Rigar wrote:....if that insulation is essentially a foil bubble wrap (like used for ductwork or radiant heat...rocking over it has essentially eliminated its effectiveness.
It provides excellent radiant performance...but a poor "true" R-value
...is this the ONLY insulation in the walls???
It isn't a bubble wrap it is a foam. I used it when I redid our living room and it worked fine as it has been warmer in there. This is the only insulation in the wall.
fastcat wrote:When did you start burning this year? Does the stove have a horizontal pipe into the chimney? Were all the pipes cleaned before starting this year? McG had a good point about fly ash in pipe, temps up till now have been fairly warm so our fires have been idling with very little draft so instead of the fly ash going out the top of the chimney it is laying in the pipe. If you open the ash pan door how long does it take for the fire to really start roaring? Thinking about it I have cleaned the T on the outlet of the stove twice this year already, I go straight up.

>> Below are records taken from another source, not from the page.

Calculated properties

crystal, symmetry, system, functional, remark, result
Pt3O4 (triplatinum tetroxide), #223, structure optimized with r2SCAN, HSE06, -, "resistivity–mean free path product, constant-λ approximation 17.9 ×10⁻¹⁶ Ω m²"
Zr3Te, #82, structure optimized with r2SCAN, PBEsol, -, a-axis ρ₀λ figure of merit in the constant-mean-free-path approximation 40.8 ×10⁻¹⁶ Ω m²; ρ₀λ product along c (constant mean free path approximation) 41.7 ×10⁻¹⁶ Ω m²; constant-mean-free-path ρλ (harmonic mean over the three principal axes) 41.1 ×10⁻¹⁶ Ω m²
B2 YAl, -, structure optimized with r2SCAN, HSE06, -, "resistivity–mean free path product, constant-λ approximation 22.7 ×10⁻¹⁶ Ω m²"
Heusler YPd2Pb, Fm-3m, r2SCAN structure, r2SCAN, the lattice has imaginary phonons at 295 K in one or more functionals, "resistivity–mean free path product, constant-λ approximation 13.2 ×10⁻¹⁶ Ω m²"
V3Ga2N, #213, structure optimized with r2SCAN, LAK, "a lower, magnetic state may exist", "resistivity–mean free path product, constant-λ approximation 46.0 ×10⁻¹⁶ Ω m²"
ZrCoP, #62, "at the r2SCAN equilibrium geometry, lattice constants ordered b < a < c", PBEsol, -, "a-axis ρ₀λ figure of merit in the constant-mean-free-path approximation 166 ×10⁻¹⁶ Ω m²; resistivity–mean free path product for transport along b, constant-λ approximation 87.1 ×10⁻¹⁶ Ω m²; ρ₀λ product along c (constant mean free path approximation) 113 ×10⁻¹⁶ Ω m²; constant-mean-free-path ρλ (harmonic mean over the three principal axes) 114 ×10⁻¹⁶ Ω m²"
Pt3Tl2, #194, structure optimized with r2SCAN, HSE06, -, a-axis ρ₀λ figure of merit in the constant-mean-free-path approximation 90.0 ×10⁻¹⁶ Ω m²; ρ₀λ product along c (constant mean free path approximation) 101 ×10⁻¹⁶ Ω m²; constant-mean-free-path ρλ (harmonic mean over the three principal axes) 93.5 ×10⁻¹⁶ Ω m²
YRhSi, #62, "at the r2SCAN equilibrium geometry, lattice constants ordered b < a < c", HSE06, -, "a-axis ρ₀λ figure of merit in the constant-mean-free-path approximation 34.0 ×10⁻¹⁶ Ω m²; resistivity–mean free path product for transport along b, constant-λ approximation 17.0 ×10⁻¹⁶ Ω m²; ρ₀λ product along c (constant mean free path approximation) 30.5 ×10⁻¹⁶ Ω m²; constant-mean-free-path ρλ (harmonic mean over the three principal axes) 24.8 ×10⁻¹⁶ Ω m²"
Ti6Si2B, P-62m, r2SCAN structure, PBEsol, -, a-axis ρ₀λ figure of merit in the constant-mean-free-path approximation 42.2 ×10⁻¹⁶ Ω m²; ρ₀λ product along c (constant mean free path approximation) 8.07 ×10⁻¹⁶ Ω m²; constant-mean-free-path ρλ (harmonic mean over the three principal axes) 17.5 ×10⁻¹⁶ Ω m²
LuCuSb2, #129, structure optimized with r2SCAN, HSE06, -, a-axis ρ₀λ figure of merit in the constant-mean-free-path approximation 14.5 ×10⁻¹⁶ Ω m²; ρ₀λ product along c (constant mean free path approximation) 41.9 ×10⁻¹⁶ Ω m²; constant-mean-free-path ρλ (harmonic mean over the three principal axes) 18.5 ×10⁻¹⁶ Ω m²
HfNi3, #166, structure optimized with r2SCAN, HSE06, -, a-axis ρ₀λ figure of merit in the constant-mean-free-path approximation 49.0 ×10⁻¹⁶ Ω m²; ρ₀λ product along c (constant mean free path approximation) 21.4 ×10⁻¹⁶ Ω m²; constant-mean-free-path ρλ (harmonic mean over the three principal axes) 34.3 ×10⁻¹⁶ Ω m²
Zr2Ag, I4/mmm, r2SCAN structure, PBEsol, -, a-axis ρ₀λ figure of merit in the constant-mean-free-path approximation 16.5 ×10⁻¹⁶ Ω m²; ρ₀λ product along c (constant mean free path approximation) 13.6 ×10⁻¹⁶ Ω m²; constant-mean-free-path ρλ (harmonic mean over the three principal axes) 15.4 ×10⁻¹⁶ Ω m²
Within revPBE, InCo2Sb in P-6m2, No. 187 is found to have a net magnetization of 0.4 μ_B/atom.
SeS2 in C2, No. 5 (ε_biax = +2% in the (010) plane) was studied in r2SCAN+rVV10, where its volume equals 26 Å³/atom.
GaAlAsSb in Pmm2, No. 25 ((001) biaxial strain, ε_∥ = -3%, ε_⊥ = 0) was studied in GGA-PBE, where its lowest Γ-point phonon frequency excluding acoustic modes (imaginary reported as negative) equals 59.30 cm⁻¹.
CdHfMoO6 in P312, No. 149 was studied in PET-MAD-S 1.6 (machine-learned potential), where its elastic stiffness coefficient c44 equals 32.73 GPa, its ν (Hill average) equals 0.338, its polycrystalline longitudinal elastic wave velocity v_l equals 5.171 km s⁻¹, its transverse acoustic velocity v_T in polycrystalline form equals 2.560 km s⁻¹ and its elastic Debye temperature θ_D equals 366.3 K.
Pb2GeS3 in P-3m1 was studied in SevenNet-l3i5 (machine-learned potential), where its formation energy per atom equals -0.4 eV/atom.
In2SbP in P-4m2 was studied in WC, where its lowest Γ-point phonon frequency excluding acoustic modes (imaginary reported as negative) equals 45.73 cm⁻¹.
Within GGA-PBEsol, GeSi3O8 in Immm, No. 71 is found to have a reciprocal of the direction-averaged inverse hole effective mass of 1.254 mₑ.
BiRu2AsO6 in R3, No. 146 (at p = 12 GPa) was studied in GGA-PBEsol, where its volume equals 11 Å³/atom.
Within PET-OMat-S (machine-learned potential), TaNbC in P-3m1, No. 164 (ε_biax = +0.75% in the (11-20) plane) is found to have an E(ε) − E(0) of 2.366 meV/atom and an average in-plane stress (tensile positive) of 3.444 GPa.
Within GGA-PBEsol, Mg2GeSiO6 in R3 (+1% biaxial strain in the (0001) plane) is found to have a volume of 10 Å³/atom.
Within rev-vdW-DF2, 1T-PtS2 is found to have a calculated band gap of 0.2 eV. Experiment gives it a band gap of 0.7 eV (powder, quoted from Hulliger).
Within DFT-LDA, NiBr2 in P42/mnm, No. 136 (remark: doubtful: it includes the strain energy of another functional's geometry) is found to have a formation energy per atom of -0.6 eV/atom. Experimentally, NiBr2 (R-3m) has a formation enthalpy of -212.1 kJ/mol, or -0.7328 eV/atom (298 K).
CdCoO2 in R3m, No. 160 was studied in MACE-MPA-0 (machine-learned potential) (remark: not the ground state), where its volume equals 14 Å³/atom.
Within HSEsol, a two-dimensional structure of Hf3S5Te is found to have a VBM depth below vacuum of 5.5 eV.
GaBSb2 in C2/m, No. 12 was studied in r²SCAN (remark: doubtful), where its average electron speed at the Fermi level equals 10.70 10⁵ m/s.
beta-Ag3VO4 (at p = 4 GPa) was studied in AM05, where its volume equals 14 Å³/atom. In experiments on Ag3VO4 (C2/c) at ambient pressure, the volume is 14.58 Å³/atom (100 K, diffraction).
Within rev-vdW-DF2, Zr2TiS6 in C2/m, No. 12 is found to have a reciprocal of the direction-averaged inverse hole effective mass of 0.625 mₑ.
Within GGA-PBEsol, A15 Nb3Ir is found to have a density of states within about 0.2 eV of the Fermi energy of 0.672 states/eV per atom.
Within MACE-MPA-0 (machine-learned potential), Sc2Ti2O7 in C2/m is found to have a volume of 14 Å³/atom.
Within DFT-LDA, CoMnAs2 in Pmn21, No. 31 (at p = 12 GPa) is found to have a density of states within about 0.2 eV of the Fermi energy of 0.792 states/eV per atom, a degree of spin polarisation around E_F of -55.22 % and a largest single-site spin moment (m_max) of 0.954 Bohr magnetons.
Within GGA-PBEsol, Pb2HfTiO6 in P4mm, No. 99 (remark: doubtful) is found to have an electron band mass of 0.48 mₑ.
Within GGA-PBEsol, Cr5FeSe3Te3 in P3m1, No. 156 (ε_biax = -0.5% in the (0001) plane) is found to have a net magnetization of 1.5 μ_B/atom.
Within MACE-MPA-0 (machine-learned potential), Ta3Nb3C2S4 in P-3m1, No. 164 (remark: without LO-TO splitting) is found to have a highest optical phonon frequency at Γ of 571 cm⁻¹.
HfSn3O8 in P-4m2, No. 115 was studied in GGA-PBE (remark: doubtful: it includes the strain energy of another functional's geometry), where its formation energy per atom equals -1.9 eV/atom.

{"compound": "RbGaCl3", "space_group": "C2/m, no. 12", "method": "PBEsol", "CBM effective mass [m_0]": 0.91}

{"formula": "Ge", "sg": "C2/m, No. 12", "xc": "GFN1-xTB (tight binding)", "theoretical E_gap [eV]": 0.00}
{"formula": "Ca2HfZrTe6", "sg": "P2_1/c, No. 14", "xc": "PET-MAD-S 1.6 (machine-learned potential)", "formation energy from the elements [eV per atom]": -1.29}
{"formula": "PbBr2", "sg": "Cmce, No. 64", "xc": "DFT (LDA)", "remark": "doubtful: a label or description may not fit the structure that was computed", "atomic volume [Å^3/atom]": 33.6, "measured": "PbBr2 (Pnma): volume = 30.32 Å³/atom (diffraction)"}
{"formula": "ordered InP0.8As0.2", "sg": "Imm2, No. 44", "case": "(100)-oriented surface, d_slab = 8.5 Å", "xc": "RPBE", "EA [eV]": 3.60}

First-principles data

Within MEAM (force field), Cu3Au-type MnNi3 (under biaxial strain of +1% in the (111) plane) is found to have a V/N of 11 A^3/atom. When unstrained MnNi3 (Pm-3m) is measured, the volume is 11.60 Å³/atom (diffraction).
GeSi4C5 [R3m] was studied in PET-MAD-S 1.6 (machine-learned potential), where its V/N equals 11 A^3/atom.
Within RPBE, GePbCSn [P3m1] (under biaxial strain of +1.5% in the (0001) plane) is found to have a strain-induced change in total energy of 3.658 meV per atom and a direction-averaged in-plane stress σip (positive for tension) of 1.511 GPa.
MnTe2 [Pa-3] was studied in HSE, where its net magnetic moment μ equals 0.3 μ_B/atom.
Within mBJ, CdHfAs2O8 [I-4m2] (under biaxial strain of -2.4% in the (001) plane) is found to have a calculated Eg (direct) of 5.253 eV.
MgPb2Hg3S6 [P4/mmm] was studied in LDA (remark: doubtful: it includes the strain energy of another functional's geometry), where its enthalpy of formation equals -0.5 eV/atom.
Within LDA, In2GaAlO6 [P-6m2] (at 4 GPa) is found to have a volume change of -1.837 %.
Within LDA, LaYSc2O6 [P3m1] is found to have a calculated band gap of 3.2 eV.
CaLa2HfO6 [P21/c] was studied in LDA, where its crystal density equals 7.118 g/cm³, its mean distance to the closest neighbouring atom equals 2.137 angstrom, its unit cell dimension a equals 5.701 angstrom, its cell parameter along the b axis equals 5.919 angstrom, its c lattice constant equals 9.961 angstrom and its lattice angle β of the conventional cell equals 124.7 °.
Within GGA-PBEsol, L10 TiGa [P4/mmm] (+2.4% biaxial strain in the (001) plane) is found to have a lowest q = 0 optical phonon frequency ν_opt (minus sign if imaginary) of 200.4 cm^-1.
Fe2GaAs [P21] (under biaxial strain of +1% in the (001) plane) was studied in LDA, where its longest Ga bond length in the first coordination shell equals 2.868 angstrom and its (001) out-of-plane strain equals -0.955 %.
Within GGA-PBE, Pt3PdSi4 [Pm] (-1% uniaxial deformation along [100]) is found to have a unit cell dimension a of 5.591 angstrom, a cell parameter along the b axis of 3.607 angstrom, a c lattice constant of 6.044 angstrom, a crystal density of 10.95 g/cm³, a mean distance to the closest neighbouring atom of 2.438 angstrom and a shortest Si–neighbor distance in the first coordination shell of 2.428 angstrom.
FeCoNiPb [F-43m] was studied in PET-OMat-S (machine-learned potential), where its enthalpy of formation equals 0.3 eV/atom.
Within rev-vdW-DF2, FeNbS4 [P-6m2] is found to have a unit cell dimension a of 3.245 angstrom, a c lattice constant of 11.56 angstrom, a crystal density of 4.362 g/cm³, a mean distance to the closest neighbouring atom of 2.375 angstrom, a shortest S–neighbor distance in the first coordination shell of 2.290 angstrom and a longest S bond length in the first coordination shell of 2.460 angstrom.
Within GGA-PBEsol, Sc2GaAl3N6 [Cm] (+2% uniaxial deformation along [001]) is found to have a strain-induced change in total energy of 2.922 meV per atom and a σ (uniaxial, tension positive) of 4.078 GPa.
WMoN2 [Pmm2] (+1% uniaxial deformation along [100]) was studied in GGA-PBEsol, where its avg. Fermi velocity vF equals 5.384 10⁵ m/s.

I started burning Oct. 18th. The pipes and flue cleaned Oct. 17th. It takes a little while to get going. Next warmer day coming up I will check it. Didn't think about that but with the mixture of cold and warm days early on I can see where the ash would accumulate. But, my question is, why/how would that affect the heat output of the stove? Stove temp is as hot as before.

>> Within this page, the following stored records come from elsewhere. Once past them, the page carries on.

Computed values

formula	system	theory	computed band gap [eV]
ordered W₀.₅Mo₀.₅O₃	two-dimensional (2D) nanosheet, uniaxially strained by -2.4% along a shortest lattice vector	HSE06@PBE	3.10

{"formula": "SrCa3O4(010)", "sg": "C2/m", "case": "8.6 Å thick", "xc": "optB88-vdW", "remark": "doubtful", "electron affinity [eV]": 2.01}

First-principles data

Pb3ZnSe2Te2 (space group R-3m), cell parameters taken from Pb3CdSe2Te2; HSE06; theoretical band gap: 0.6 eV
TaNbN2 (space group Cmc21); LDA; volume per atom: 10 Å3/atom
Gd2AsO2 (space group I4/mmm); SevenNet-l3i5 (machine-learned potential); volume per atom: 19 Å3/atom
SrLiBi (space group P-6m2); HSE06 (remark: without LO-TO splitting); highest optical phonon frequency at Γ: 364 cm⁻¹
HgZn4SeTe4 (space group Cm); PBEsol (remark: without LO-TO splitting); highest optical phonon frequency at Γ: 208 cm⁻¹
RuIn3 (space group P42/mnm), biaxial ε_∥ = +1%, (110) plane; HSE03; theoretical min. direct gap: 0.871 eV
BaYCu2Ge2 (space group P-3m1); r2SCAN; ρ × λ parallel to the c axis: 28.26 10⁻¹⁶ Ω m²
ZrSn2S2Se4 (space group P3m1); HSE12s; theoretical band gap: 1.2 eV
Computed values

[DFT-PBEsol] ordered Al0.5Ga0.5N (P4/mmm), on the lattice of ScGaN2: mean distance to the nearest neighbour = 2.179 Å, mean distance from the Al site to its 6 nearest neighbours = 2.185 Å
[DFT-PBE] CGeSiSn (Cm), +1.5% uniaxial strain along [001], other dimensions held: mean distance to the nearest neighbour = 2.110 Å, shortest distance from Si to its first shell of neighbours = 1.812 Å, longest distance from Si to its first shell of neighbours = 1.867 Å
[DFT-PBEsol] AsSbS3, sheet: mean distance to the nearest neighbour = 2.594 Å, height between the outermost atoms = 6.278 Å, lattice constant a = 3.721 Å, mean distance from the As site to its 6 nearest neighbours = 2.601 Å
[DFT-PBE] ordered Mg0.5Cd0.5Te (P-4m2), -2.4% uniaxial strain along [001], other dimensions held: mean distance to the nearest neighbour = 2.807 Å, shortest distance from Te to its first shell of neighbours = 2.794 Å, longest distance from Te to its first shell of neighbours = 2.846 Å
[DFT-PBEsol] TiNiSi2 (P4/mmm), +1.5% biaxial strain in the (010) plane, other dimensions held: mean distance to the nearest neighbour = 2.585 Å, shortest distance from Ni to its first shell of neighbours = 2.585 Å, longest distance from Ni to its first shell of neighbours = 2.687 Å
[DFT-PBEsol] Co3FeNi3Pt (P-4m2), +1.6% uniaxial strain along [001], other dimensions held: mean distance to the nearest neighbour = 2.488 Å, shortest distance from Pt to its first shell of neighbours = 2.527 Å, longest distance from Pt to its first shell of neighbours = 2.559 Å
[DFT-PBEsol] lanthanum platinum bismuthide (F-43m), on the lattice of LuPtBi: mean distance to the nearest neighbour = 2.850 Å, mean distance from the La site to its 4 nearest neighbours = 2.850 Å
[DFT-PBE] InAlN2 (P3m1), on the lattice of GaAlN2: mean distance to the nearest neighbour = 1.887 Å, mean distance from the In site to its 4 nearest neighbours = 2.023 Å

compound & symmetry & case & method & result & measured \\
\hline
KCdSb & P63/mmc, #194 & - & r2SCAN & net spin moment 0.00 μ_B/atom & - \\
La2CeO5 & Imm2, #44 & nonmagnetic calculation & r2SCAN & bulk modulus 120 GPa & - \\
Th4SbTe3 & Pm-3m, #221 & - & r2SCAN & calculated bandgap energy 0.00 eV & - \\
AlRh(BO3)2 & R-3, #148 & - & r2SCAN & clamped-ion permittivity ε∞ computed with the r2SCAN functional 4.34 & - \\
lithium magnesium germanate & C2/m, #12 & - & PBEsol & volume per atom 8.7 A^3/atom & - \\
MgIn2SnP4 & I-42m, #121 & - & r²SCAN+rVV10 & formation energy per atom -0.38 eV per atom & - \\
LaCd2SbO6 & R3, #146 & - & r2SCAN & volume per atom 14.1 A^3/atom & - \\
Pd2Ga & Pnma & - & LDA & volume per atom 13.9 A^3/atom & volume = 14.43 Å³/atom (295 K, diffraction) \\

oliver power wrote:You guys are hitting all around the problem. I see this all the time. You did NOT install a film of plastic on the interior wall as a vapor barrier. The drywall not being finished, allows moisture to escape. When you finished the drywall, you trapped in any moisture, which condensates on the insulation (mostly at ceiling), rendering it less effective. When the outside temps drop, you will notice it. The good part; it will get more comfortable as we get more into the heating season. You'll notice this happen every year. Lots of moisture in a house at the start of every heating season. Any remodel, or new construction job I've been around, if they installed a film of plastic from floor to ceiling as a moisture barrier, the rooms are nice and toasty, and draft free. If they didn't install the film of plastic, you'll feel that uncomfortable chill. Installing the film of plastic use to be common practice. On a more recent job, I asked the insulation guys why some jobs they put the plastic, and some they don't. They said it's at the customers request. Not to be an alarmist but, the rigid foam board you installed on the exterior should have foil on only one side. And that side is the side facing the heat. The side facing the siding should be foil free. In the warmer climates, it's just the opposite. Just remember; "the foiled side faces the heat". Oliver
The instructions said vapor barrier wasn't needed. Makes sense though. From what I could tell/remember there was no rigid foam board under the siding, just some kind of compressed black insulated sheeting then insulated metal siding on that. I did nothing to the outside, just the inside.